◆ **PARTS OF THE EXERCISE**:
1 – From the nanoPPO package metadata, list every Python 3 version with a minor number (such as 3.x) that appears in a "Classifier" line.
2 – Which description content type does the nanoPPO package metadata declare?

DOCUMENT PASSAGE section start

Metadata-Version: 2.1
Name: nanoPPO
Version: 0.14
Summary: A flexible and efficient implementation of the Proximal Policy Optimization (PPO) algorithm for reinforcement learning.
Author: James Liu
Classifier: Programming Language :: Python :: 2
Classifier: Programming Language :: Python :: 2.7
Classifier: Programming Language :: Python :: 3
Classifier: Programming Language :: Python :: 3.4
Classifier: Programming Language :: Python :: 3.5
Classifier: Programming Language :: Python :: 3.6
Classifier: Programming Language :: Python :: 3.7
Classifier: Programming Language :: Python :: 3.8
Classifier: Programming Language :: Python :: 3.9
Classifier: Programming Language :: Python :: 3.10
Classifier: Programming Language :: Python :: 3.11
Description-Content-Type: text/markdown

# nanoPPO

[![PyPI](https://img.shields.io/pypi/v/nanoPPO.svg)](https://pypi.org/project/nanoPPO/)

DOCUMENT PASSAGE section end
DATASET SECTION section start

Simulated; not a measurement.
{"formula": "LaTaON2", "space_group": "P2_1/c", "property": "electric field gradients and quadrupole couplings", "method": {"name": "r²SCAN", "program": "dft", "known_error": "In our tests on 74 crystals, 83 quadrupole couplings of various elements lay typically 10% from the measured ones, and within 25% four times in five, though small ones can be far off."}, "notes": ["The gradients are for atoms at rest. Vzz is the tensor's principal value of largest size. A coupling is the size of eQVzz/h, for the isotope's tabulated quadrupole moment Q (Stone, IAEA, INDC(NDS)-0833, 2021). A site's number counts its element's sites in the structure's order.", "Spin–orbit coupling is left out, which can move the gradients at and beside Ta. In our tests it moved some heavy elements' by next to nothing, and Bi's in Bi₂Se₃ by over half.", "The remaining notes are on the crystal's structure and ground state.", "The gap in r²SCAN is typically 20 to 30% too narrow, by our tests."], "values": {"sites": {"La": {"Vzz_1e21_V_per_m2": -12.0, "asymmetry": 0.11, "isotope": "139La", "quadrupole_coupling_size_MHz": 60.0, "highest_NQR_line_MHz": 12.8}, "Ta": {"Vzz_1e21_V_per_m2": -17.5, "asymmetry": 0.05, "isotope": "181Ta", "quadrupole_coupling_size_MHz": 1338, "highest_NQR_line_MHz": 287}, "O": {"Vzz_1e21_V_per_m2": 2.1, "asymmetry": 0.58, "isotope": "17O", "quadrupole_coupling_size_MHz": 1.3, "highest_NQR_line_MHz": 0.368}, "N1": {"Vzz_1e21_V_per_m2": -2.45, "asymmetry": 0.3, "Vzz_axis": "towards a neighbouring Ta", "isotope": "14N", "quadrupole_coupling_size_MHz": 1.21, "highest_NQR_line_MHz": 1.0}, "N2": {"Vzz_1e21_V_per_m2": -2.64, "asymmetry": 0.02, "Vzz_axis": "towards a neighbouring Ta", "isotope": "14N", "quadrupole_coupling_size_MHz": 1.3, "highest_NQR_line_MHz": 0.985}}}, "structure": {"cell": {"a": 5.694, "b": 5.665, "c": 8.179, "beta": 90.03}, "sites": [["La", "4e", 0.2417, 0.2493, 0], ["Ta", "4e", 0.2631, 0.7459, 0.7497], ["O", "4e", 0.0638, 0.0708, 0.7488], ["N", "4e", 0.2211, 0.747, 0.5001], ["N", "4e", 0.4482, 0.0469, 0.2513]], "relaxed_in": "r²SCAN", "starting_structure": "a calculated one from the Open Quantum Materials Database"}, "ground_state": {"method": "r²SCAN", "program": "dft", "energy_above_hull_meV_per_atom": 0, "magnetic_order": "none"}, "notes_on_the_results": {"notes": ["By Löwdin's projections, N1's p orbital along the axis of Vzz holds 1.46 electrons, and the two across it 1.39 each on average; N2's p orbital along the axis of Vzz holds 1.45 electrons, and the two across it 1.38 each on average. These counts move charge from anions to cations, so they compare only between sites with like neighbours, and to about 0.03 electron. In our tests an imbalance of under 0.2 electron followed the gradient poorly.", "The remaining notes are on the crystal's structure and ground state.", "The crystal's structure is within 0.1 Å of space group Pbcm."]}, "run_times": {"this_property": ["r²SCAN single point with electric field gradients (20 atoms, 150 k-points): 9 s on 16 vCPUs (AMD EPYC).", "r²SCAN single point (20 atoms, 150 k-points): 18 s on 16 vCPUs (AMD EPYC).", "Together these used 7.2 vCPU-minutes."]}}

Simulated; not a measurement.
{"formula": "Cu2GeO4", "space_group": "I4_1/amd", "property": "core-level binding energy in X-ray photoemission", "of": {"line": "Ge 3d5/2"}, "method": {"name": "HSE06 without the valence electrons' spin–orbit coupling, with a core electron taken out of one atom in a supercell of 112 atoms, and the valence electrons relaxed (ΔSCF)", "program": "dft", "known_error": "In our tests without moments, this calculation in HSE06 put 15 measured lines of elements past Ti too low by 0.4 to 2.8 eV, so only differences between one element's crystals should be set against measurements."}, "notes": ["The spins were started in the crystal's antiferromagnetic order.", "Counted from the valence band's top, an energy tells as much of that top as of the atom's charge, and a spectrum that is counted from the Fermi level would lie higher.", "The energies are the calculation's own, with no measured line to set their scale. In the supercell, the DFT code's search for a lower state of the electrons was off. Satellites, vibrations and surfaces are left out.", "The remaining notes are on the crystal's structure and ground state.", "r²SCAN can choose the wrong magnetic order, or give one to a crystal that really has none."], "caution": "The crystal's structure or ground state is in some doubt; see the notes after the results.", "values": {"binding_energy_from_the_valence_band_top_eV": 28.74, "counted_from": "the valence band's top"}, "structure": {"origin_choice": 2, "cell": {"a": 5.557, "c": 9.805}, "sites": [["Cu", "8c", 0, 0, 0], ["Ge", "4b", 0, 0.25, 0.375], ["O", "16h", 0, 0.0094, 0.73]], "relaxed_in": "r²SCAN", "starting_structure": "a calculated one from the Materials Project"}, "ground_state": {"method": "r²SCAN", "program": "dft", "energy_above_hull_meV_per_atom": 42, "magnetic_order": "antiferromagnetic"}, "notes_on_the_results": {"notes": ["The same calculation in plain r²SCAN gives 30.62 eV. Part of that difference is the core's own, and alike in all of the element's crystals.", "The hole leaves the supercell charged. The DFT code adds 0.37 eV for its periodic images, with the electrons' permittivity of 4.1 to 6.0 that it gives in PBEsol+U.", "The remaining notes are on the crystal's structure and ground state.", "Without a U, the gap in r²SCAN of a compound with moments on an open d shell can be several times too narrow."]}, "run_times": {"this_property": ["HSE06 single point (28 atoms, 32 k-points, spin-polarised): 93 s on 16 vCPUs (AMD EPYC).", "PBEsol+U DFPT permittivity and Born charges with their ground state (28 atoms, 60 k-points, 160-point k-mesh for the field's response in a reduced basis, spin-polarised): 8.9 min on 16 vCPUs (AMD EPYC).", "pydefect, image-charge correction: 2 s on 4 vCPUs (Intel Xeon).", "HSE06 ΔSCF core-level binding energy from a ground state and a core-hole run (112 atoms, 2×2×2 k-mesh, spin-polarised): 57 min on 32 vCPUs (AMD EPYC).", "r²SCAN single point (28 atoms, 32 k-points, spin-polarised): 53 s on 4 vCPUs (AMD EPYC).", "r²SCAN ΔSCF core-level binding energy from a ground state and a core-hole run (112 atoms, 2×2×2 k-mesh, spin-polarised): 7.5 min on 16 vCPUs (AMD EPYC).", "Together these used 35 vCPU-hours."]}}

DATASET SECTION section end

◆ **ANSWER LIST**:
1 – 3.4, 3.5, 3.6, 3.7, 3.8, 3.9, 3.10, 3.11

2 – text/markdown